Watkins, President Judge, and Jacobs, Hoffman, Cercone, Price, Van der Voort and Spaeth, JJ. Cercone, J., files a concurring opinion in which Hoffman and Price, JJ., join.
[ 247 Pa. Super. Page 529]
On March 27, 1975, after being found guilty by a jury, appellant was sentenced on counts of arson and criminal trespass. Post-trial motions were filed and denied and the case is before us on direct appeal.
The charges arose out of the burning of two uninhabited farmhouses in Greene County on February 16, 1974. The houses, referred to at trial as the Sabean house and the Esposito house, were separated by only a short distance, and both houses burned on the same day and at approximately the same time.
Appellant first contends that the Commonwealth failed to prove the corpus delicti of the crime of arson before incriminating out-of-court statements by appellant were introduced at the trial.

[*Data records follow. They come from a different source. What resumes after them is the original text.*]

Simulation summary

According to r²SCAN, Rh3PdSn4 in Pm has an atomic volume of 18.9 Å3/atom.

At the HSE06 level, Rb2Ba(CO3)2 in R-3m shows a calculated bandgap of 5.35 eV.

According to HSE06, Cs2K3CuAs2 in P6_3/mmc has a calculated minimum vertical gap between the valence and conduction bands of 1.04 eV and a calculated energy gap including spin-orbit interaction of 0.88 eV.

According to r²SCAN, CaPd2Sn2 in P4/nmm has an ε2^inter(3 eV) of 4.2 and an ε2^inter(5 eV) of 6.9.

According to r2SCAN+U, Hg4NiF10 in C2/m has a me* at 4° from a of 0.37 m₀, a me* along b of 0.42 m₀ and an effective electron mass at 4° to the ab-plane normal of 0.60 m₀.

According to r²SCAN, Mg3CuGa3Ge2 in P-62m has an unscreened Drude plasma energy of 5.32 eV, a lowest of the three principal unscreened plasma energies of 5.06 eV, an energy of the lowest-lying plasmon of 14.85 eV, a negative of the ratio of the real to the imaginary part of the permittivity at 633 nm of 0.13, a solar absorptance at zero transmittance of 34 % and a visible light transmittance of a 10 nm film of 9 %.

At the r²SCAN level, La8CoRh2Au in P2/m shows a n(Rh 4d) per atom summed over filled states of 8.3, a rhodium 4d band centre (filled states only, Fermi level at zero) of -2.89 eV, a n(Au 5d) per atom summed over filled states of 9.5 and a gold 5d band centre (filled states only, Fermi level at zero) of -5.28 eV.

According to r²SCAN, Na3Sm2TmS6 in C2/m (remark: 4f levels left out) has a calculated bandgap of 2.62 eV.

At the r2SCAN shifted to the HSE06 gap level, KNaNbF6 in C2/c shows a calculated offset of the absorption onset above the band gap of 0.09 eV, a lowest photon energy with direct absorption coefficient α_dir ≥ 10 μm⁻¹ of 8.30 eV, a direct-transition absorption coefficient α(589 nm) of 0.00 per μm and a η_max of an ideal 0.5 μm thick solar cell (direct transitions only) of 2.0 %.

At the r²SCAN level, Na4NpO4(OH)3·2H2O in P-1 shows a n(H 1s) per atom summed over filled states of 0.3 and a VBM-referenced center of mass of the occupied H 1s partial DOS of -5.73 eV.

According to r²SCAN, YNiP in P63/mmc has a Re εr at 633 nm wavelength of 1.2 and a dielectric loss factor ε″ at 633 nm wavelength of 9.0.

At the r²SCAN level, Y3MnGaS7 in P6_3 shows a me* (∥ ab) of 3.5 m₀ and a me* along c of 1.2 m₀.

According to r²SCAN, Fe3Ir in P4/mmm has a minimum Fe–Fe interatomic distance of 2.51 Å and a dNN(Fe–Ir) of 2.58 Å.

At the r²SCAN level, Ti5W in P-62m shows a saturation magnetization of 0.11 T and a spin polarization ratio at the Fermi level of 11 %.

At the r2SCAN+rVV10 level, SbSCl in Pnma shows an EFG Vzz (Sb) of -23.8 ×10²¹ V/m², a Sb-site field-gradient asymmetry parameter of 0.17, a modulus of the antimony nuclear quadrupole coupling e²Qq/h of 313 MHz, a highest pure quadrupole resonance frequency of antimony of 93.2 MHz, an EFG Vzz (S) of 5.86 ×10²¹ V/m² and a S-site field-gradient asymmetry parameter of 0.91.

At the r2SCAN+U level, Ac4MgCr3O12 in P-1 shows a Bader partial charge averaged over Mg sites of 1.75 e, a Bader partial charge averaged over Cr sites of 1.92 e, a Bader partial charge averaged over Ac sites of 2.27 e and a Bader partial charge averaged over O sites of -1.38 e.

At the r²SCAN level, TlCaGaO4 in Cmcm shows a mean Bader basin volume V_Bader of Tl of 18.7 Å^3, a mean Bader basin volume V_Bader of Ca of 11.6 Å^3, a mean Bader basin volume V_Bader of Ga of 8.9 Å^3 and a mean Bader basin volume V_Bader of O of 14.9 Å^3.

At the r²SCAN level, Cs3RbK2F6 in C2/m shows a modulus of the potassium nuclear quadrupole coupling e²Qq/h of 1.72 MHz and a highest pure quadrupole resonance frequency of potassium of 0.859 MHz.

At the r²SCAN level, Cu8Ge in I4/mmm shows a B0 of 156 GPa.

At the r2SCAN+rVV10 level, La3YBi4 in Cmmm shows a perceptual lightness L* of 69, an a* (CIELAB colour) of 0.00, a b* value of -1 and a chroma C* of 1.

According to r2SCAN+rVV10, Cs3LaP2S8 in P2_1 has a n(S 3p) per atom summed over filled states of 4.7 and a VBM-referenced center of mass of the occupied S 3p partial DOS of -2.12 eV.

According to r²SCAN, L11 CoPt has a perceptual lightness L* of 86, an a* (CIELAB colour) of 0.00, a b* value of 3 and a chroma C* of 3.

According to r²SCAN, Zr4RhPd3 in Pm has an unscreened Drude plasma energy of 2.91 eV, a lowest of the three principal unscreened plasma energies of 2.73 eV, an energy of the lowest-lying plasmon of 14.21 eV, a negative of the ratio of the real to the imaginary part of the permittivity at 633 nm of 0.03, a solar absorptance at zero transmittance of 44 % and a visible light transmittance of a 10 nm film of 25 %.

At the r2SCAN+rVV10 shifted to the HSE06 gap level, C9H10O2 in P21 shows a lowest photon energy with direct absorption coefficient α_dir ≥ 1 μm⁻¹ of 5.10 eV, a calculated offset of the absorption onset above the band gap of 0.01 eV, a lowest photon energy with direct absorption coefficient α_dir ≥ 10 μm⁻¹ of 5.25 eV, a direct-transition absorption coefficient α(589 nm) of 0.00 per μm and a η_max of an ideal 0.5 μm thick solar cell (direct transitions only) of 0.0 %.

According to r²SCAN, Ca2Ni3AlAs4 in P-4m2 has a DOS at EF of 0.46 per eV per atom.

According to r²SCAN, Sc6AsSe5 in C2/m has a second-order elastic constant C46 of 22.7 GPa.

At the r2SCAN + SOC level, Li2ThSnCl8 in P-1 shows a valence-band spin splitting Δv of 0.00 meV, a k-linear spin-splitting coefficient of the valence band of 0.00 eV Å, a spin splitting ΔCB of 0.00 meV and a coefficient α of the linear-in-k spin splitting in the conduction band of 0.00 eV Å.

According to r²SCAN, Pr5Sn3 in I4/mcm has an absolute local spin moment on Pr with SOC included and 4f moments omitted of 0.33 μ_B and a net non-4f spin moment including spin–orbit interaction of 3.47 μB per formula unit.

According to r2SCAN+rVV10, Cs2(N3)I in P4/mbm has a Bader partial charge averaged over Cs sites of 0.84 e, a Bader partial charge averaged over N sites of -0.29 e and a Bader partial charge averaged over I sites of -0.79 e.

At the r²SCAN level, Fr2Rb3IO6 in C2/m shows a dNN(I–O) of 1.92 Å, a dNN(Rb–O) of 2.80 Å and a dNN(Fr–O) of 2.93 Å.

According to HSE06, SrMo6S8 in R-3 has a minimum electron effective mass m*e,min over all directions of 0.82 m₀, a me* (heaviest direction) of 1.0 m₀, a DOS effective mass md* of the conduction band of 2.5 m₀, an effective density of states in the conduction band at 300 K of 9.8e+19 per cm³, a hole effective mass mh* of 1.1 m₀ and a mh* in the lightest direction of 0.99 m₀.

At the r²SCAN level, SrCoIn5 in P4/mmm shows an atomic volume of 23.9 Å3/atom.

Within r²SCAN+rVV10 + transition-state theory with a kT/h prefactor, a Si dangling bond back-bonded to three C atoms near the interface of SiO2 on the polar faces of 4H-SiC (model 3) (0.6 Å into the 4H-SiC from interface 1, the Si face, (0001), of 4H-SiC against SiO2, total charge 0, reaction: Si• + H2 → Si-H + H) (remark: one path at one site in one model; the released atom ends up bonded, not free; the same calculation in HSE06 missed its lab check) is found to have a zero-point-corrected log10 of the reverse reaction rate in s⁻¹ at 125 °C of -11.9 and a zero-point-corrected log10 of the reverse reaction rate in s⁻¹ at 400 °C of -1.5. Within harmonic transition-state theory on optB88-vdW//rev-vdW-DF2, the reaction MoO2Cl2* → MoOCl2* + O* on Mo(110) (remark: the same calculation in rev-vdW-DF2 missed its lab check on barriers; the saddle has no imaginary mode on a rigid slab; it probably has a faster way to split; further bonds break past the saddle) is found to have a log10(k_1/s⁻¹), forward step, T = 200 °C of 10.3, a log10(k_1/s⁻¹), forward step, T = 300 °C of 10.8, a log10(k_1/s⁻¹), forward step, T = 400 °C of 11.1, a log10 of the backward rate constant in site⁻¹ s⁻¹ at 300 °C and unit coverages of 7.1 and a common logarithm of the reaction probability per molecule striking the surface from the gas at 300 °C of 0.0. C2H4 surface species on an WSi2(112) slab (tetragonal, Si-terminated) was studied in rev-vdW-DF2, where its shortest C–Si bond length between adsorbate and surface equals 1.91 Å, its internal C-H bond length of the adsorbate equals 1.10 Å and its length of the C–C bond in the adsorbed state equals 1.54 Å. Within PBEsol at r²SCAN's lattice, a N-on-Si antisite (N_Si) in beta-Si3N4 (charge +2, Cs symmetry) is found to have a ⟨d(N–N)⟩ over 3 N neighbors of the defect N of 1.359 Å. The reaction [C2H5O]* + Ru(EtCp)2 → EtCp* + [C2H5O]Ru(EtCp) (Ru(EtCp)2 = bis(ethylcyclopentadienyl)ruthenium) at a full inhibitor layer of ethanol (bound by EtOH + OH* → C2H5O* + H2O; 4.1 per nm²) on amorphous TiO2 with 4.1 OH per 100 Å² of surface (1.46 nm² cell, gas at 10 Pa) was studied in transition-state theory on r²SCAN+rVV10 (remark: not checked against measurements; no saddle was found; one patch of a glass that a learned potential made; the products lie above the transition state; with estimated vibrations), where its log10 of the net rate per site in s⁻¹ at 150 °C, for this reaction in the absence of competing ones equals -26.9, its log10 of the net rate per site in s⁻¹ at 250 °C, for this reaction in the absence of competing ones equals -21.1 and its log10 of the net rate per site in s⁻¹ at 350 °C, for this reaction in the absence of competing ones equals -17.2. Sc on Ti's site in alpha-Ti (P63/mmc) was studied in PBEsol (remark: this method missed its lab check), where its formation energy change ΔE_form for a -1.5% hydrostatic change in cell volume equals 57 meV, its formation energy change ΔE_form for a +1.5% hydrostatic change in cell volume equals -57 meV, its ΔE_f at -2% biaxial strain in the (001) plane equals 114 meV, its ΔE_f at +2% biaxial strain in the (001) plane equals -118 meV, its formation energy change ΔE_form (uniaxial stress ∥ [100], -1% strain) equals 19 meV and its formation energy change ΔE_form (uniaxial stress ∥ [100], +1% strain) equals -14 meV. Bis(cyclopentadienyl)ruthenium adsorbed on a full inhibitor layer of pyridine (bound by pyridine → C5H4N* + ½ H2; 4.7 per nm²), less one molecule per cell, on clean Cu(111) (1.48 nm² cell, gas at 10 Pa) was studied in transition-state theory on optB88-vdW//r²SCAN+rVV10 (remark: not checked against measurements; with estimated vibrations), where its common logarithm of the fraction of sites occupied by the intact molecule at equilibrium at 250 °C, disregarding reactions equals -5.4. Within optB88-vdW//rev-vdW-DF2, the elementary step COOH* → CO2* + H* on the Ni-terminated (100) surface of δ-Ni2Si (axes b < a < c) (remark: not checked against measurements) is found to have an energy of reaction with all species adsorbed separately of 0.11 eV. an anatase cell of 8 TiO2 units with magnesium replacing 1 of the titanium atoms and 2 H in the interstices (lowest arrangement found, stress-free, space group P1, the ideal anatase cell's axes a ≤ b) was studied in PBEsol on r²SCAN+rVV10 geometries (remark: this method missed its lab check), where its optical dielectric constant along the a axis equals 6.27, its electronic dielectric constant ε_∞ along b equals 6.26 and its electronic (ion-clamped) permittivity along c equals 5.44. a rutile cell of 8 TiO2 formula units in which zirconium replaces 1 of the titanium atoms (stress-free, space group C2/m, the ideal rutile cell's axes a ≤ b) was studied in LDA (remark: the same calculation in r2SCAN+rVV10 missed its lab check; undoped rutile TiO2 comes out much too soft), where its soft-mode frequency ω_s in the a direction equals 55 cm-1, its polar soft-mode frequency ω_SM along b equals 55 cm-1, its soft phonon frequency for polarization along c equals 88 cm-1, its Δε_soft/ε_ion along a equals 0.33, its relative contribution of the soft mode to the lattice dielectric constant along b equals 0.33 and its c-axis soft-mode contribution normalized to the c-axis ionic dielectric constant equals 0.50. Within rev-vdW-DF2, the reaction CH3CCHCCH3* → CH3CCHCCH2* + H* on Al/Rh-terminated RhAl(110) (remark: this method missed its lab check) is found to have a forward activation barrier from the adsorbed reactant of 0.34 eV. step-free, uncovered RuSi(110) surface (CsCl prototype) (primitive surface cell) was studied in LAK + Boltzmann transport (remark: the same calculation in r2SCAN missed its lab check on pure metals), where its diffusivity of surface scattering, 1 - p (0 if perfectly specular) equals 0.288, its Δρ·d per surface, thick-film limit, averaged over current directions equals 9.29 μΩ cm nm, its excess resistivity × film thickness per surface, thick-film limit, for current flow along [001] equals 4.25 μΩ cm nm, its excess resistivity × film thickness per surface, thick-film limit, for current flow along [1-10] equals 14.38 μΩ cm nm, its complement of the specularity parameter, 1 - p, before structural relaxation (0 for specular scattering) equals 0.357 and its excess resistivity × film thickness per surface, thick-film limit, assuming completely diffuse surface scattering equals 32.32 μΩ cm nm.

Appellant is correct in stating that the law requires proof that a crime has been committed before any incriminating statements by an accused may be shown. Commonwealth v. Burns, 409 Pa. 619, 187 A.2d 552 (1962); Commonwealth v. Winter, 174 Pa. Super. 35, 98 A.2d 221 (1953).
The standard we must apply in deciding whether the corpus delicti has been proved in an arson case is stated in Commonwealth v. Nasuti, 385 Pa. 436, 123 A.2d 435 (1956):
In an arson case the corpus delicti consists of a willful and malicious burning, that is, a fire of incendiary origin. That the corpus delicti can always be proved by circumstantial evidence is unquestionable.
Id. 385 Pa. at 441-42, 123 A.2d at 437. ...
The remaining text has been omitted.